- What is needed -
According to the paper on unsupervised structure learning, what name is given to the third strategy, which creates a model by combining elementary structures to build a hierarchy?

━━━━━ Provided text

Unsupervised Structure Learning: Hierarchical Composition, Suspicious Coincidence and Competitive Exclusion

Long Zhu, Chenxi Lin, Haoda Huang, Yuanhao Chen, Alan Yuille

Introduction

The goal of this paper is to learn a hierarchical compositional model (HCM) for deformable objects. The learning is unsupervised in the sense that we are given a training dataset of images containing the object in cluttered backgrounds but we do not know the position or boundary of the object. Unsupervised learning is desirable since it avoids the need for time consuming hand labeling and prevents implicit biases. We apply the model to tasks such as object segmentation and parsing (matching of object parts).

Learning a hierarchical compositional model is very challenging since it requires us to learn the structure of the model (e.g. the relationships between the variables, and the existence of hidden =
variables) in addition to the parameters of the model. The difficulties are visually illustrated in figure~\ref{fig:taskunsupervised}: (i) the objects are deformable so there is ambiguity in the structure. (ii) there is cluttered background noise. (iii) parts of the object may be missing, (iv) the input is simple oriented edge features, which is a simple and highly ambiguous representation.

We now discuss some critical computational issues for unsupervised learning which motivate our hierarchical approach and contrast it to other unsupervised approaches for learning object models (e.g. \cite{Fergus03}, \cite{LZhu07}). An abstraction of the structure learning problem is that we have a dataset of images each of which contain approximately $M$ object features and $N$ total features. In this paper, we are considering the case of $M=100$ and $N=5000$. Learning an object model requires solving a complicated correspondence problem to determine which features are object, which are background, and the spatial relationships between the object features. There are several strategies for addressing this correspondence problem. The first naive strategy is brute force enumeration which involves testing all $N^M$ possibilities. This is only practical if $M$ and $N$ are small and the appearances of the features are sufficiently distinctive to enable many possible correspondences to be rejected. The second strategy is to learn the model in a greedy (non-hierarchical) way by sequentially growing subparts one by one \cite{Fergus03,LZhu07}. This is practical in cases where brute force fails, but it still makes two assumptions: 1) sparseness assumption which requires $M$ and $N$ to be fairly small, e.g., $M=6$ and $N=100$ in \cite{Fergus03} and 2) small ambiguity assumption which requires the appearances of the features to be somewhat distinctive. Neither of these two strategies are
applicable if the features are edgelets, because $M$ and $N$ are both large and all edgelets have the same appearance which leads to big ambiguity. (One strategy is to use more powerful features, but we argue that this merely postpones the complexity problem). The purpose of this paper is to develop a more general unsupervised learning method without making strong assumptions of sparseness and low ambiguity. In other words, we try to provide a unified learning scheme for both generic features and object structures. Hence, we are driven to a third strategy, named as Hierarchical Composition, that creates a model by combining elementary structures to build a hierarchy.

━━━━━━━━━━
━━━━━ Data provided

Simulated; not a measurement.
{"formula": "CaCO3", "space_group": "Pnma", "property": "point defect", "of": {"defect": "interstitial Ca"}, "method": {"name": "HSE06 supercell at one k-point, with the atoms held where r²SCAN left them after a search in PBEsol, and corrected for its size", "program": "VASP 6.6.1, with our DFT code for the band gap and the permittivities, and pydefect 0.10.1 for the correction"}, "notes": ["Charges from +2 to 0 were calculated, in a supercell of 80 atoms whose images lie 9.9 Å apart. There, at one mean-value k-point, away from Γ, VASP relaxed seven defect structures with PBEsol, and then, with r²SCAN, the best at each charge that the defect held. A relaxation stops, often at its first step in the second functional, once it is predicted to gain under 4 meV more in the first or 8 meV in the second, and that gain is counted. One that runs out of steps may have up to 50 meV left. The size correction (after Kumagai and Oba) uses a static permittivity of 6.9 to 12.1 by axis.", "Only its likeliest places were calculated, so a lower one may have been missed. Only the nearest neighbours are listed, so longer bonds may be left out.", "The remaining notes are on the crystal's structure and ground state.", "The gap in r²SCAN is typically 20 to 30% too narrow, by our tests."], "caution": "Some of these results are doubtful; see the notes after them.", "values": {"host_band_gap_eV": 6.22, "stable_charges": [2, 0], "further_charges_may_be_stable": true, "transition_levels": [{"charges": "+2/0", "above_valence_band_eV": 3.87, "below_conduction_band_eV": 2.35}]}, "structure": {"cell": {"a": 5.694, "b": 4.956, "c": 7.945}, "sites": [["Ca", "4c", 0.2404, 0.25, 0.0848], ["C", "4c", 0.0866, 0.25, 0.7377], ["O", "4c", 0.0972, 0.25, 0.5769], ["O", "8d", 0.0884, 0.0258, 0.8195]], "relaxed_in": "r²SCAN", "starting_structure": "a measured one from the Crystallography Open Database"}, "ground_state": {"method": "r²SCAN", "program": "our DFT code", "energy_above_hull_meV_per_atom": 0, "magnetic_order": "none"}, "notes_on_the_results": {"notes": ["VASP then ran HSE06 on three of the defect's structures and on the perfect cell, with the atoms held. Those are the states that were stable in r²SCAN or might become so, and the hybrid hasn't tested any other charge. The valence-band top is the perfect cell's highest level, moved by r²SCAN's step from its k-point to the true top, and the gap of 6.2 eV is HSE06's by our DFT code.", "As the Fermi level rises through the gap, the defect's charge goes from +2 to 0. (+2/0) lies 3.87 eV above the valence-band top and 2.35 eV below the conduction-band bottom. It takes more than one electron at once (negative U), and there the charge +1 lies 0.96 eV higher. No negative state was found to be stable in the gap.", "Counting from the valence-band top, the study from r²SCAN's energies, in the same gap, has (+2/0) at 3.84 eV.", "At a charge of +2, it has 7 O at 2.10 to 2.43 Å. At a charge of 0, it has 7 O at 2.15 to 2.47 Å, and 2 C atoms have moved 0.6 to 0.7 Å off their sites.", "No run was made at a negative charge, since the search stops where PBEsol shows no level of the defect's own for more electrons, so such a state isn't ruled out.", "HSE06 often makes so wide a gap too narrow, by a few tenths of an eV or, in the widest, by over 2 eV, so levels may lie further from one edge or both than is given, and one just inside the true gap may be missed."], "on_the_method": {"known_error": "This sort of defect wasn't checked systematically, but donors' levels deeper than 0.1 eV were 0.3 eV from measured ones on average, and anion vacancies' 0.5 eV."}}, "run_times": {"this_property": ["Our DFT code, r²SCAN single point (20 atoms, 54 k-points): 15 s on 4 vCPUs (Intel Xeon).", "Our DFT code, HSE06 single point with band energies (20 atoms, 24 k-points, bands at 1 k-point): 47 s on 16 vCPUs (Intel Xeon).", "Our DFT code, r²SCAN single point with band energies (20 atoms, 90 k-points, bands at 4 k-points): 27 s on 4 vCPUs (Intel Xeon).", "Our DFT code, r²SCAN DFPT Γ-point phonons, permittivity and Born charges with their ground state (20 atoms, 54 k-points, further k-points of its own for the field's response): 48 s on 16 vCPUs (Intel Xeon).", "pydefect, finite-size charge corrections, 9 runs: 2 to 3 s each on 4 vCPUs, summing to 22 s.", "Its runs, timed or not, include those on the perfect crystal, and the semilocal search for the defect's structures."]}}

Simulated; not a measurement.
{"formula": "Rb2K3TlBr6", "space_group": "C2/m", "property": "refractive index and optical absorption", "method": {"name": "r²SCAN with spin–orbit coupling, by independent particles, with the shift that would give HSE06's gap without the coupling, and without excitons, local fields or phonons", "program": "dft", "known_error": "In our tests it missed 15 measured gaps of compounds of Tl, Pb or Bi by 0.4 eV on average, mostly too low, and eight refractive indices were 4% too high."}, "notes": ["Each transition is smeared by 0.1 eV, which limits how well an onset is placed.", "In our tests on five halides of Tl or Pb, HSE06's gap with the coupling was 0.4 to 1.0 eV narrower than the measured one.", "The remaining notes are on the crystal's structure and ground state.", "Without spin–orbit coupling, the gap in r²SCAN+rVV10 of a halide of Tl or Pb is typically about 10% too narrow.", "With spin–orbit coupling a gap in r²SCAN+rVV10 is usually too narrow, so it needn't be nearer the real one than the gap without."], "values": {"refractive_index_at_long_wavelengths": 1.71, "electronic_permittivity": 2.92, "refractive_index_at_589_nm": 1.75, "birefringence_at_long_wavelengths": 0.007, "birefringence_at_589_nm": 0.008, "abbe_number": 25, "onset_of_direct_absorption_at_1_per_μm_eV": 4.44, "onset_above_band_gap_eV": 0.01, "onset_of_direct_absorption_at_10_per_μm_eV": 4.69, "direct_absorption_at_589_nm_per_μm": 0, "efficiency_of_an_ideal_solar_cell_0.5_μm_thick_by_direct_absorption_percent": 0.0}, "structure": {"cell": {"a": 20.533, "b": 4.693, "c": 9.43, "beta": 103.7}, "sites": [["Rb", "4i", 0.3344, 0, 0.1692], ["K", "2a", 0, 0, 0], ["K", "4i", 0.3334, 0, 0.6663], ["Tl", "2c", 0, 0, 0.5], ["Br", "4i", 0.1639, 0, 0.0902], ["Br", "4i", 0.1675, 0, 0.574], ["Br", "4i", 0.4966, 0, 0.7517]], "relaxed_in": "r²SCAN+rVV10", "starting_structure": "a calculated one from the Alexandria database"}, "ground_state": {"method": "r²SCAN+rVV10", "program": "dft", "energy_above_hull_meV_per_atom": 9, "magnetic_order": "none"}, "notes_on_the_results": {"notes": ["Every transition is moved up by 0.45 eV, which without the coupling would make the least direct gap 4.81 eV, as in HSE06. The coupling narrows r²SCAN's least direct gap by 0.37 eV, to 3.99 eV, which the shift makes 4.44 eV. It narrows r²SCAN's band gap by 0.33 eV, and the same change turns the 4.77 eV in HSE06 into 4.44 eV.", "The polarisations' onsets lie close together: their spread, from where one reaches 1 per μm to where all do, is 0.01 eV.", "Up to 11 eV, the mean ε₂, smoothed by 0.1 eV, has 5 peaks, of which the lowest in energy and the most prominent are 1.7 at 4.8 eV, 2.7 at 5.6 eV, 2.4 at 6.5 eV and 3.1 at 8.3 eV.", "Without the coupling, by the same functional and shift, absorption would reach 1 per μm at 4.81 eV, which is 0.04 eV above its band gap of 4.77 eV; the spread between polarisations would be 0.28 eV; the index at 589 nm would be 1.74; the Abbe number would be 27.7; a film's efficiency would be 0.0%."]}, "run_times": {"this_property": ["r²SCAN single point, 2 runs (12 atoms): 8 s (24 k-points) and 20 s (96 k-points) on 4 vCPUs (Intel Xeon).", "r²SCAN single point with band energies, 2 runs (12 atoms, 24 k-points): 9 s (bands at 47 k-points) and 13 s (bands at 76 k-points) on 16 vCPUs (Intel Xeon).", "HSE06 single point with band energies (12 atoms, 15 k-points, bands at 6 k-points): 13 s on 16 vCPUs (AMD EPYC).", "r²SCAN+SOC single point with band energies (12 atoms, 24 k-points, with a search for the band edges over many further k-points): 19 s on 16 vCPUs (Intel Xeon).", "r²SCAN+SOC single point with independent-particle optics (12 atoms, 80 k-points, 640-point k-mesh for the optics, 250 bands): 13 min on 16 vCPUs (Intel Xeon).", "r²SCAN single point with independent-particle optics (12 atoms, 80 k-points, 640-point k-mesh for the optics, 125 bands): 1.9 min on 16 vCPUs (Intel Xeon).", "r²SCAN single point with independent-particle optics (12 atoms, 36 k-points, 125 bands, k·p interpolation between the k-points): 88 s on 4 vCPUs (Intel Xeon).", "Together these used 4.2 vCPU-hours."]}}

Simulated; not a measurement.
{"material": "TiSb₂ on β-Ga₂O₃(100)", "family": "contacts to zinc oxide and gallium oxide", "design": {"semiconductor": "beta-Ga2O3", "face": "(100)", "contact": "TiSb2"}, "name": "TiSb₂ on β-Ga₂O₃(100)", "semiconductor": "beta-Ga2O3", "semiconductor_face": "(100)", "contact": "TiSb2", "contact_structure": "relaxed from COD 8100156", "contact_space_group": "I4/mcm", "spin": "none, so any magnetic order is left out", "terminating_element": null, "segregated_element": null, "method": "Periodic cells of alternating semiconductor and contact, each with two interfaces and its own orientation of the contact, which takes the strain. The learned potential PET-MAD chose each cell's endings and arrangement. The DFT code then relaxed all but the semiconductor's middle in r²SCAN (PAW, 480 eV). A barrier joins r²SCAN's Fermi level to the bulk's HSE06 band edges through the electrostatic potential in that middle. It and the interface energy are means of the cell's two interfaces. The interface energy is against the bulk semiconductor and the strained contact, whose strain energy is the learned potential's, at the chemical potentials given, which are in the middle of any range that is left free, and against the pure element for any added atoms. That with no reservoir has each cell at the potentials that favour it least, of those that the two crystals allow. A relaxation has settled once its forces are under 0.12 eV/Å and the next step promises under 0.03 eV, or once they are under 0.35 eV/Å and two steps have gained under 0.03 eV.", "check_against_measurements": {"summary": "This method failed its comparison with measurements on such contacts. Against published electron barriers of 28 contacts on ZnO and β-Ga₂O₃, it was 0.57 eV off (root mean square), and 0.28 eV too low on average. The difference between two contacts was 0.75 eV off, which is worse than the 0.25 eV of predicting none, as it makes barriers vary with the metal far more than measured ones do. Compounds and interface energies are unchecked. That comparison came before the search was made to favour stoichiometric faces, and a rerun of most of its cases was still worse than predicting none. The calculated gaps of ZnO and β-Ga₂O₃ are only 2.50 and 4.19 eV, against a measured 3.35 (as quoted in Allen's thesis, University of Canterbury, 2008) and 4.88 (as quoted by Mock et al., Physical Review B 96, 245205, 2017), so hole barriers are probably too low. 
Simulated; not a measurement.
{"formula": "AgV2S4", "space_group": "C2/m", "property": "magnetic ground state among collinear orders", "method": {"name": "r²SCAN", "program": "dft", "known_error": "On metals of V to Ni other than oxides and halides in our tests, it told rightly whether a magnet has a net moment or is an antiferromagnet in 82 of 96, made strong magnets' net moments 14% too large on average, and gave moments to 13 of 22 that have no magnetic order. Its competing phases and elements may have used any of our builds. Put on one zero, their energies agreed within 0.13 meV per atom in nine of ten, but about one magnetic run in fifty ended in another state."}, "notes": ["The moments are spins alone, and a site's is that within a sphere whose radius is about 0.4 of its atom's shortest bond.", "A label such as S1 counts that element's sites, in the structure's order.", "The polarisation is averaged over about 0.1 eV.", "Without a U, r²SCAN can turn an insulating sulfide or selenide with moments into a metal, as r²SCAN did GaV₄S₈ in our tests, though most such metals had no gap in HSE06 either.", "r²SCAN can give a metal moments that are too large, or that the real one lacks, and can choose the wrong order."], "caution": "Some of these results are doubtful; see the notes after them.", "structure": {"cell": {"a": 13.853, "b": 3.364, "c": 5.947, "beta": 113.06}, "sites": [["Ag", "2a", 0, 0, 0], ["V", "4i", 0.2516, 0, 0.2834], ["S", "4i", 0.1327, 0, 0.4756], ["S", "4i", 0.3483, 0, 0.0106]], "relaxed_in": "r²SCAN", "starting_structure": "a calculated one from the Open Quantum Materials Database"}, "values": {"magnetic_order": "ferromagnetic", "kind_of_order_is_decided_in_this_method": false, "net_moment_μB_per_formula_unit": 3.0, "magnetisation_T": 0.27, "site_moments_μB": {"V": 1.42, "S1": -0.09, "S2": -0.08}, "spin_polarisation_at_fermi_level_percent": 100, "whole_band_gap_of_the_insulating_spin_eV": 0.51, "list_of_orders": [{"order": "parallel spins", "energy_meV_per_magnetic_atom": 0}, {"order": "spins opposed in none of the V–V pairs at 3.09 Å, none at 3.75 Å and all at 6.33 Å", "energy_meV_per_magnetic_atom": 1.7}, {"order": "spins opposed in none of the V–V pairs at 3.09 Å, all at 3.75 Å and all at 6.33 Å", "energy_meV_per_magnetic_atom": 42}, {"order": "spins opposed in none of the V–V pairs at 3.09 Å, all at 3.75 Å and none at 6.33 Å", "energy_meV_per_magnetic_atom": 44}, {"order": "spins opposed in all of the V–V pairs at 3.09 Å, none at 3.75 Å and all at 6.33 Å", "energy_meV_per_magnetic_atom": 133}]}, "ground_state": {"method": "r²SCAN", "program": "dft", "energy_above_hull_meV_per_atom": 21}, "notes_on_the_results": {"notes": ["By their coarse meshes of k-points, the list's energies can be several meV off.", "The magnetic order is undecided, since the lowest states are too close to rank with confidence. One of them has opposed spins and no net moment, and the values are for another.", "This is the lowest state found from 13 collinear starts. The list's distances and energies, per V, are from rougher runs with fewer k-points, on the structure relaxed from parallel spins. With the full k-points, and relaxed only where that promised a gain, the best other state lies 1.5 meV per V higher. The list leaves out further states, from +82 up.", "It is a half-metal, with its gap in the minority spin."]}}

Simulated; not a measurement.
{"material": "amorphous Ga₂Ge₂O₇ on monolayer WSe₂", "family": "amorphous insulators on monolayer channels", "design": {"channel": "WSe2", "host": "Ga", "guest": "Ge", "share": 0.5, "nitrogen": 0}, "what": "one periodic stack of amorphous Ga₂Ge₂O₇ and monolayer WSe₂, with two interfaces", "formula": "Ga26W12Ge26H8O95Se24", "method": "A stack is periodic, with one perfect trigonal prismatic sheet of 12 formula units between the two faces of a film of the insulator. The film was melted and quenched alone by the learned potential PET-MAD, with every mass set to 25 u, and four hydrogens on each face, which extra anions balance (two H₂O in an oxide). Restraints kept it within 21 Å, the anions apart, and each hydrogen on an anion near its face. That potential, with D3's dispersion, laid the sheet on the film and set the stack's height. Then r²SCAN+rVV10 relaxed its atoms for up to about eight steps at Γ, and r²SCAN at one other k-point lined up the sheet and the film's middle by the potentials at their atoms. The insulator's edges are medians over 6 cells of the glass alone, which PET-MAD quenched and r²SCAN relaxed. They are from PBE0 with 1/ε∞ of exact exchange, in one snapshot of PET-MAD's zero-point and 300 K vibrations. The sheet is cut from the 2H crystal, as r²SCAN+rVV10 relaxes that. Its edges are the free sheet's in HSE06, each moved as spin–orbit coupling moves r²SCAN's. The code is our DFT code, but for the crystal, the spin–orbit shifts and the glass's ε∞, which are VASP's.", "check_against_measurements": {"summary": "This method failed its check, against 20 barriers for holes by photoemission on MoS₂ and WS₂ of one or more layers. A change of insulator was 1.31 eV off (root mean square), where 0.5 was allowed and predicting no change gives 1.28. The values were 1.0 eV off, and the worst, one each of TiO₂ and ZnO, 2.5 eV. Three changes of channel on silica were 0.95 eV off, against 0.57. Six conduction edges by internal photoemission were from 0.4 eV too low to 1.4 eV too high. These figures are from before hydrogen was tethered to the anions in the melt. The channel's gap, which the barrier for electrons subtracts, is unchecked, as are the density, the permittivity and the bonds.", "properties": {}}, "caveats": ["The barriers rest on the dipoles of the film's faces, which the potential and the assumed amount of hydrogen set, and the standard errors leave that out. The potential feels no long-range field, and nothing keeps a film unpolarised. So a stack's barriers are for the film's middle, between faces whose own can differ by 2 eV. An insulator that is grown on a sheet may meet it quite differently, and its screening of the sheet's gap isn't included.", "A stack has a gap if r²SCAN gives it over 0.3 eV at its one k-point. The others are averaged in, and the mean is unsound if they are the majority.", "By our own rule, a cell is partly crystallised if its cations' strongest Bragg peak is over half a perfect crystal's. Glassy ones have 0.15 to 0.4 of it, and some lie between.", "The hybrid's gaps of these glasses can miss those of real films by about 2 eV either way. Silica's is 9.9 eV against a measured 8.9 (Afanas'ev and Stesmans, 2000).", "The quick quench leaves defects in some films, such as molecules of water, or silicon with under four anions."], "this_stack": {"electron_barrier_ev": 0.231, "hole_barrier_ev": 3.708, "r2scan_gap_at_one_k_point_ev": 1.942}, "mean_of_all_stacks": {"electron_barrier_ev": -0.627, "hole_barrier_ev": 4.566, "percent_with_a_gap": 93.75}, "partly_crystallised": false, "strongest_bragg_peak_of_the_cations": 0.161, "closest_pair_across_without_hydrogen": {"atoms": "Se–O", "angstrom": 2.82}, "hydrogens_on_no_anion": 0, "oxygens_with_two_or_more_hydrogens": 1, "quench_ps": 15.6, "structure_from_learned_potential": {"lattice_angstrom": [[11.424, 0.0, 0.0], [-5.712, 9.894, 0.0], [0.0, 0.0, 27.4]], "sites_fractional": [["W", 0.1663, 0.6685, 0.0524], ["Se", 0.8314, 0.3345, 0.992], ["Se", 0.8326, 0.3352, 0.1132], ["W", 0.3329, 0.0015, 0.0531], ["Se", 0.9989, 0.6679, 0.9916], ["Se", 0.0, 0.6683, 0.1127], ["W", 0.1657, 0.1682, 0.0533], ["Se", 0.8318, 0.8351, 0.992], ["Se", 0.8321, 0.8369, 0.1114], ["W", 0.3326, 0.5019, 0.0532], ["Se", 0.9999, 0.1685, 0.9922],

━━━━━━━━━━

- Answer box -
Hierarchical Composition